Re: [Bug 11351] New: [IndexedDB] Should we have a maximum key size (or something like that)?

On Wed, Dec 15, 2010 at 12:19 AM, Pablo Castro
<Pablo.Castro@microsoft.com>wrote:

>
> From: public-webapps-request@w3.org [mailto:public-webapps-request@w3.org]
> On Behalf Of Jonas Sicking
> Sent: Friday, December 10, 2010 1:42 PM
>
> >> On Fri, Dec 10, 2010 at 7:32 AM, Jeremy Orlow <jorlow@chromium.org>
> wrote:
> >> > Any more thoughts on this?
> >>
> >> I don't feel strongly one way or another. Implementation wise I don't
> >> really understand why implementations couldn't use keys of unlimited
> >> size. I wouldn't imagine implementations would want to use fixed-size
> >> allocations for every key anyway, right (which would be a strong
> >> reason to keep maximum size down).
>
> I don't have a very strong opinion either. I don't quite agree with the
> guideline of "having something working slowly is better than not working at
> all"...as having something not work at all sometimes may help developers hit
> a wall and think differently about their approach for a given problem. That
> said, if folks think this is an instance where we're better off not having a
> limit I'm fine with it.
>

My only concern is that the developer might not hit this wall, but then some
user (doing things the developer didn't fully anticipate) could hit that
wall.  I can definitely see both sides of the argument though.  And
elsewhere we've headed more in the direction of forcing the developer to
think about performance, but this case seems a bit more non-deterministic
than any of those.


> >> Pablo, do you know why the back ends you were looking at had such
> >> relatively low limits?
>
> Mostly an implementation thing. Keys (and all other non-blob columns)
> typically need to fit in a page.  Predictable perf is also nice (no linked
> lists, high density/locality, etc.), but not as fundamental as page size.

+-------+

▸ **EXERCISE REQUIREMENTS**
Using the email thread on maximum key size in IndexedDB, explain in one or two sentences why the back ends under discussion had relatively low limits.

+-------+

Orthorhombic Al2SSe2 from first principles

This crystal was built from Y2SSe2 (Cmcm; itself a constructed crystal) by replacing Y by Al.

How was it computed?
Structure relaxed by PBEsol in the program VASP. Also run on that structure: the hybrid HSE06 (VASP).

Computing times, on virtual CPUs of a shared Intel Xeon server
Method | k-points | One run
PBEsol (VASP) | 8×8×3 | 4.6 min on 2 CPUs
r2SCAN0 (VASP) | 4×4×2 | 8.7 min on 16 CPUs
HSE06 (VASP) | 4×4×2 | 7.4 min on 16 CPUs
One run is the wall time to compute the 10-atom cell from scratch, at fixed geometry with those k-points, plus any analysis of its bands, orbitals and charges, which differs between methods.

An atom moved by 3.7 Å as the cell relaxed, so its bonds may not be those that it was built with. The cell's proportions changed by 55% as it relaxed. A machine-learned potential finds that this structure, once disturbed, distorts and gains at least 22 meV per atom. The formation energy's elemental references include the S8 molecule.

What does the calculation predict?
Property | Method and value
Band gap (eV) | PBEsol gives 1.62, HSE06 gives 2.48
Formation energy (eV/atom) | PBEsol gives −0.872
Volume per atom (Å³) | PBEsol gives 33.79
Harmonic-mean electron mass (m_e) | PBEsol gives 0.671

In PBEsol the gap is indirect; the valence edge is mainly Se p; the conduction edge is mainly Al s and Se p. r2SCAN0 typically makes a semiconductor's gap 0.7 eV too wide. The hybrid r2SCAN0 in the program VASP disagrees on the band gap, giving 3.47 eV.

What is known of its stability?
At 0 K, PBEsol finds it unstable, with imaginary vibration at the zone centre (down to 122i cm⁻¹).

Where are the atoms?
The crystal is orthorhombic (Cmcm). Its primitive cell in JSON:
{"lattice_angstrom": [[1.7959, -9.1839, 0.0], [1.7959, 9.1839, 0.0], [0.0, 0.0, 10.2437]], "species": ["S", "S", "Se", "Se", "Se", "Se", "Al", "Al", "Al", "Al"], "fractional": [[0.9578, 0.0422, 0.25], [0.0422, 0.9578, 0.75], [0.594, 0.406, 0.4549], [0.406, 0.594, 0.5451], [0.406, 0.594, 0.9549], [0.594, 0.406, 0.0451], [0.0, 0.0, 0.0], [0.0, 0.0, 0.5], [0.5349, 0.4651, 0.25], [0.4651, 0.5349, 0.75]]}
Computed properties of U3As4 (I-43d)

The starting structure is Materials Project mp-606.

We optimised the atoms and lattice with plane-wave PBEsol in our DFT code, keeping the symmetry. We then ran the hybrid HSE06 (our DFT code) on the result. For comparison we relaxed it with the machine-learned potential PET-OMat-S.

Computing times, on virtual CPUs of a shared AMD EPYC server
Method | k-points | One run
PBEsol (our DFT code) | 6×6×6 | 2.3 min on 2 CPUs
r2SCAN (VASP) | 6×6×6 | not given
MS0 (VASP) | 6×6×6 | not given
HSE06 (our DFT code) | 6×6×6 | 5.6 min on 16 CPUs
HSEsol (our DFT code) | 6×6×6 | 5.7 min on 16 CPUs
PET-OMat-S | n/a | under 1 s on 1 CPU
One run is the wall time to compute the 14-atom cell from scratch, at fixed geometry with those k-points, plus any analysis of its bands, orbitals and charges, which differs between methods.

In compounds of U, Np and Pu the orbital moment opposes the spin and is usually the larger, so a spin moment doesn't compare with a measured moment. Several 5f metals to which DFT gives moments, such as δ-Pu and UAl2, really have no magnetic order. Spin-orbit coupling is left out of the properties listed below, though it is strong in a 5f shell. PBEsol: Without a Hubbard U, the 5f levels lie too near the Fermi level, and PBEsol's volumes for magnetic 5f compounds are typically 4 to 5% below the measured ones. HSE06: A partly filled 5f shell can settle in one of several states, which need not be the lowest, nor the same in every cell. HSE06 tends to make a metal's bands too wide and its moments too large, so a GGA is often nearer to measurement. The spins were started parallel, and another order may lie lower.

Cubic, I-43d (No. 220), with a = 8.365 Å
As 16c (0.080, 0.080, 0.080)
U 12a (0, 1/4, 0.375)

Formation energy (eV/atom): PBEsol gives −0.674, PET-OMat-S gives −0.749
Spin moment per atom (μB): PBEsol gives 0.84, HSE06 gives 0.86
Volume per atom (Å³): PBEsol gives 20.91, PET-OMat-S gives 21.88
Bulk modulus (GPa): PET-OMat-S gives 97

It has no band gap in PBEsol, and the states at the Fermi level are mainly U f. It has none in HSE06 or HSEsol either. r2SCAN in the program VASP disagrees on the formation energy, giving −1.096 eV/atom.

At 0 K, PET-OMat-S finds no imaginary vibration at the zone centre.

+-------+

▸ **RESULT**
The low limits were mostly an implementation matter, because keys, like all other non-blob columns, typically need to fit in a page. Predictable performance is also nice, but it is not as fundamental as page size.